HDU-2276(矩阵快速幂)

                                     Kiki & Little Kiki 2

        Time Limit: 2000/1000 MS (Java/Others)    Memory Limit: 32768/32768 K (Java/Others)
        Total Submission(s): 3372    Accepted Submission(s): 1815

Problem Description

There are n lights in a circle numbered from 1 to n.

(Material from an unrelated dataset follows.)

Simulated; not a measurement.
{"formula": "Ba3SrGe2O8", "space_group": "P-3m1", "property": "electric field gradients and quadrupole couplings", "method": {"name": "r²SCAN", "program": "dft", "known_error": "In our tests on 74 crystals, 83 quadrupole couplings of various elements lay typically 10% from the measured ones, and within 25% four times in five, though small ones can be far off."}, "notes": ["The gradients are for atoms at rest. Vzz is the tensor's principal value of largest size. A coupling is the size of eQVzz/h, for the isotope's tabulated quadrupole moment Q (Stone, IAEA, INDC(NDS)-0833, 2021). A site's number counts its element's sites in the structure's order.", "The remaining notes are on the crystal's structure and ground state.", "The gap in r²SCAN is typically 20 to 30% too narrow, by our tests."], "structure": {"cell": {"a": 5.999, "c": 7.609}, "sites": [["Ba", "1a", 0, 0, 0], ["Ba", "2d", "1/3", "2/3", 0.3351], ["Sr", "1b", 0, 0, 0.5], ["Ge", "2d", "1/3", "2/3", 0.794], ["O", "2d", "1/3", "2/3", 0.0207], ["O", "6i", 0.1771, 0.8229, 0.7026]], "relaxed_in": "r²SCAN", "starting_structure": "a calculated one from the Alexandria database"}, "values": {"sites": {"Ba1": {"Vzz_1e21_V_per_m2": -12.0, "asymmetry": 0.0, "isotope": "137Ba", "quadrupole_coupling_size_MHz": 68.5, "highest_NQR_line_MHz": 34.2}, "Ba2": {"Vzz_1e21_V_per_m2": -8.05, "asymmetry": 0.0, "isotope": "137Ba", "quadrupole_coupling_size_MHz": 45.9, "highest_NQR_line_MHz": 23.0}, "Sr": {"Vzz_1e21_V_per_m2": -6.78, "asymmetry": 0.0, "isotope": "87Sr", "quadrupole_coupling_size_MHz": 50.0, "highest_NQR_line_MHz": 8.33}, "Ge": {"Vzz_1e21_V_per_m2": -4.9, "asymmetry": 0.0, "isotope": "73Ge", "quadrupole_coupling_size_MHz": 23.2, "highest_NQR_line_MHz": 3.87}, "O1": {"Vzz_1e21_V_per_m2": 7.88, "asymmetry": 0.0, "Vzz_axis": "along c (towards a neighbouring Ge)", "isotope": "17O", "quadrupole_coupling_size_MHz": 4.88, "highest_NQR_line_MHz": 1.46}, "O2": {"Vzz_1e21_V_per_m2": 6.35, "asymmetry": 0.04, "Vzz_axis": "towards a neighbouring Ge", "isotope": "17O", "quadrupole_coupling_size_MHz": 3.93, "highest_NQR_line_MHz": 1.18}}}, "ground_state": {"method": "r²SCAN", "program": "dft", "energy_above_hull_meV_per_atom": 36, "magnetic_order": "none"}, "notes_on_the_results": {"notes": ["By Löwdin's projections, O1's p orbital along the axis of Vzz holds 1.53 electrons, and the two across it 1.75 each on average; O2's p orbital along the axis of Vzz holds 1.56 electrons, and the two across it 1.74 each on average. These counts move charge from anions to cations, so they compare only between sites with like neighbours, and to about 0.03 electron. In our tests such counts followed large changes of a gradient, but not always those of about 10%."]}, "run_times": {"this_property": ["r²SCAN single point with electric field gradients (14 atoms, 240 k-points): 14 s on 4 vCPUs (AMD EPYC).", "r²SCAN single point (14 atoms, 240 k-points): 18 s on 4 vCPUs (AMD EPYC).", "Together these used 2.1 vCPU-minutes."]}}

The left of light 1 is light n, and the left of light k (1< k<= n) is the light k-1.At time of 0, some of them turn on, and others turn off. 
Change the state of light i (if it's on, turn off it; if it is not on, turn on it) at t+1 second (t >= 0), if the left of light i is on !!! Given the initiation state, please find all lights’ state after M second. (2<= n <= 100, 1<= M<= 10^8)

Input

The input contains one or more data sets. The first line of each data set is an integer m indicate the time, the second line will be a string T, only contains '0' and '1' , and its length n will not exceed 100. It means all lights in the circle from 1 to n.
If the ith character of T is '1', it means the light i is on, otherwise the light is off.

Output

For each data set, output all lights' state at m seconds in one line. It only contains character '0' and '1.

Sample Input

1

0101111

10

100000001

Sample Output

1111000

001000010

#include<cmath>
#include<cstdio>
#include<cstring>
#include<iostream>
#include<algorithm>
using namespace std;

struct node
{
    int mt[102][102];
}a,b;
int  n;
char str[102];

node mult(node x,node y)
{
    node z;
    for(int i=0;i<n;i++)
        for(int j=0;j<n;j++)
        {
            z.mt[i][j]=0;
            for(int k=0;k<n;k++)
                z.mt[i][j]+=x.mt[i][k]*y.mt[k][j];
            z.mt[i][j]%=2;
        }
    return z;
}

node qpow(int t)
{
    node z;
    memset(b.mt,0,sizeof(b.mt));
    memset(z.mt,0,sizeof(z.mt));
    for(int i=0;i<n;i++)
        b.mt[i][0]=(int)str[i]-'0';
    for(int i=0;i<n;i++)
    {
        for(int j=0;j<n;j++)
        {
            if(i==j||i==j+1||(i==0&&j==n-1))
                a.mt[i][j]=1;
            else
                a.mt[i][j]=0;
        }
        z.mt[i][i]=1;
    }
    while(t)
    {
        if(t&1)
            z=mult(z,a);
        a=mult(a,a);
        t=t>>1;
    }
    z=mult(z,b);
    return z;
}

int main()
{
    int v;
    while(~scanf("%d%s",&v,str))
    {
        n=strlen(str);
        node z=qpow(v);
        for(int i=0;i<n;i++)
            printf("%d",z.mt[i][0]);
        printf("\n");
    }
}